▶ _Exercise directions_
List the Ref label of every proof step that has at least one step number in its Hyp column in the Metamath page on theorem nna1iscard, keeping the order of the proof.

▶ _Quoted passage_
"""

Metamath Proof Explorer

Theorem nna1iscard

Description: For any natural number, the add one operation is results in a cardinal number. (Contributed by RP, 1-Oct-2023)

Ref Expression
Assertion nna1iscard ( 𝑁 ∈ ω → ( 𝑁 +o 1o ) ∈ ran card )

Proof

Step Hyp Ref Expression
1 nnon ( 𝑁 ∈ ω → 𝑁 ∈ On )
2 oa1suc ( 𝑁 ∈ On → ( 𝑁 +o 1o ) = suc 𝑁 )
3 1 2 syl ( 𝑁 ∈ ω → ( 𝑁 +o 1o ) = suc 𝑁 )
4 peano2 ( 𝑁 ∈ ω → suc 𝑁 ∈ ω )
5 3 4 jca ( 𝑁 ∈ ω → ( ( 𝑁 +o 1o ) = suc 𝑁 ∧ suc 𝑁 ∈ ω ) )
6 simpl ( ( ( 𝑁 +o 1o ) = suc 𝑁 ∧ suc 𝑁 ∈ ω ) → ( 𝑁 +o 1o ) = suc 𝑁 )
7 simpr ( ( ( 𝑁 +o 1o ) = suc 𝑁 ∧ suc 𝑁 ∈ ω ) → suc 𝑁 ∈ ω )
8 6 7 eqeltrd ( ( ( 𝑁 +o 1o ) = suc 𝑁 ∧ suc 𝑁 ∈ ω ) → ( 𝑁 +o 1o ) ∈ ω )
9 omssrncard ω ⊆ ran card
10 9 sseli ( ( 𝑁 +o 1o ) ∈ ω → ( 𝑁 +o 1o ) ∈ ran card )
11 5 8 10 3syl ( 𝑁 ∈ ω → ( 𝑁 +o 1o ) ∈ ran card )

"""

▶ _Information provided_

"""

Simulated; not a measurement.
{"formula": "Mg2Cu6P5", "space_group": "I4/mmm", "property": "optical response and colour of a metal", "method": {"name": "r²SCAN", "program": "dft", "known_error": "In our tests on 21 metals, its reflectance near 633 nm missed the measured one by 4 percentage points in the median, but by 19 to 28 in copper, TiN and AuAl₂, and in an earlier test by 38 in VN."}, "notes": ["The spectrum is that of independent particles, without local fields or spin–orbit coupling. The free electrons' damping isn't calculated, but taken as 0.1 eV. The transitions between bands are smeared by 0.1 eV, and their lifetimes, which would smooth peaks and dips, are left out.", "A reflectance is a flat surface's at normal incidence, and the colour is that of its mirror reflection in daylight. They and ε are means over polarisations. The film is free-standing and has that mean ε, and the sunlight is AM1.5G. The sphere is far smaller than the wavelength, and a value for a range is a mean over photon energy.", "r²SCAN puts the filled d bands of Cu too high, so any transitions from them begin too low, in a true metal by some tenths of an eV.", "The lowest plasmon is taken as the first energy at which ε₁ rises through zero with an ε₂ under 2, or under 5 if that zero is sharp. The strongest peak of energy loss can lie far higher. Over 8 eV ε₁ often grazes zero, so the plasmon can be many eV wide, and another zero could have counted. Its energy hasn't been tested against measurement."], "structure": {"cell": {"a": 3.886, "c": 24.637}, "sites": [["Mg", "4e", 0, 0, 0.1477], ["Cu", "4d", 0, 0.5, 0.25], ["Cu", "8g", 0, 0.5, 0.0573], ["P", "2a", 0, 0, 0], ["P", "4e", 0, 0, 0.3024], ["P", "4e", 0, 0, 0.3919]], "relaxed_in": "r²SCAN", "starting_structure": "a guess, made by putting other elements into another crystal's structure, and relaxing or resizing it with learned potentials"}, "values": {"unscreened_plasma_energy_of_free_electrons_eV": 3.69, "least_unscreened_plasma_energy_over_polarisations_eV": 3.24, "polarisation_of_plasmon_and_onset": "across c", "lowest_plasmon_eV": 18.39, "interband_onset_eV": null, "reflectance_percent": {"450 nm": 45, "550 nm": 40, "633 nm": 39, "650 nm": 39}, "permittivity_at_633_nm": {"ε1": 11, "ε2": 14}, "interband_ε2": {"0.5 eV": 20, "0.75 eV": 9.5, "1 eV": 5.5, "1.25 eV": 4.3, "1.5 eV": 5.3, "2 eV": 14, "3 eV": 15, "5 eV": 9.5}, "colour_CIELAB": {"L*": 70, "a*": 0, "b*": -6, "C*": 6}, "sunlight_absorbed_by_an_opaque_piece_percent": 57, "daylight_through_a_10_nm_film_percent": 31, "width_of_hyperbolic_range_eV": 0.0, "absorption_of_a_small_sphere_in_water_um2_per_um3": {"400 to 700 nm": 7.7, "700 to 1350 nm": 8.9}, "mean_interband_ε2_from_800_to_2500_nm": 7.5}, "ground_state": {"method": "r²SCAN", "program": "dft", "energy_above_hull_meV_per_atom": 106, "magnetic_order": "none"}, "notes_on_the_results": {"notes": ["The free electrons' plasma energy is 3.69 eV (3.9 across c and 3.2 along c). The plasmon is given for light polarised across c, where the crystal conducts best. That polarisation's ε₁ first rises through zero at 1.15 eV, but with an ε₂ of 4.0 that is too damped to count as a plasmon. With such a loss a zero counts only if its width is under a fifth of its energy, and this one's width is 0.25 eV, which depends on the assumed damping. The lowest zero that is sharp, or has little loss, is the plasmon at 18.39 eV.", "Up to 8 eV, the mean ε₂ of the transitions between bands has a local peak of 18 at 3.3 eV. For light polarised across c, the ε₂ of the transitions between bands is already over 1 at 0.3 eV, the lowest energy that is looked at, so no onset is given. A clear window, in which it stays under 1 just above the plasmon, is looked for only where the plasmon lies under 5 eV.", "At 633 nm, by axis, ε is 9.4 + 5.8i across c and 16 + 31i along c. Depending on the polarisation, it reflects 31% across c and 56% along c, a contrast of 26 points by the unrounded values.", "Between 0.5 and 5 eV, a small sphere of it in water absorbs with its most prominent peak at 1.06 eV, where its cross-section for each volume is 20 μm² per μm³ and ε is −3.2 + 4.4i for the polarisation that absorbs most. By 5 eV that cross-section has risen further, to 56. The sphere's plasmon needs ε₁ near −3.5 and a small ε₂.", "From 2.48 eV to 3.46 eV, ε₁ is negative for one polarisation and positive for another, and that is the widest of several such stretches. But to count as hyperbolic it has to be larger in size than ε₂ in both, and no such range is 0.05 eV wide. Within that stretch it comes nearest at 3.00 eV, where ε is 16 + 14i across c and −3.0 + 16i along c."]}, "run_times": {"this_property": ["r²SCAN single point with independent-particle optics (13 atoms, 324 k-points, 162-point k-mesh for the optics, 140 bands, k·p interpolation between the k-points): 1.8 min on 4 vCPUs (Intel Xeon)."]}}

"""

▶ _Response to the exercise_
syl, jca, eqeltrd, sseli, 3syl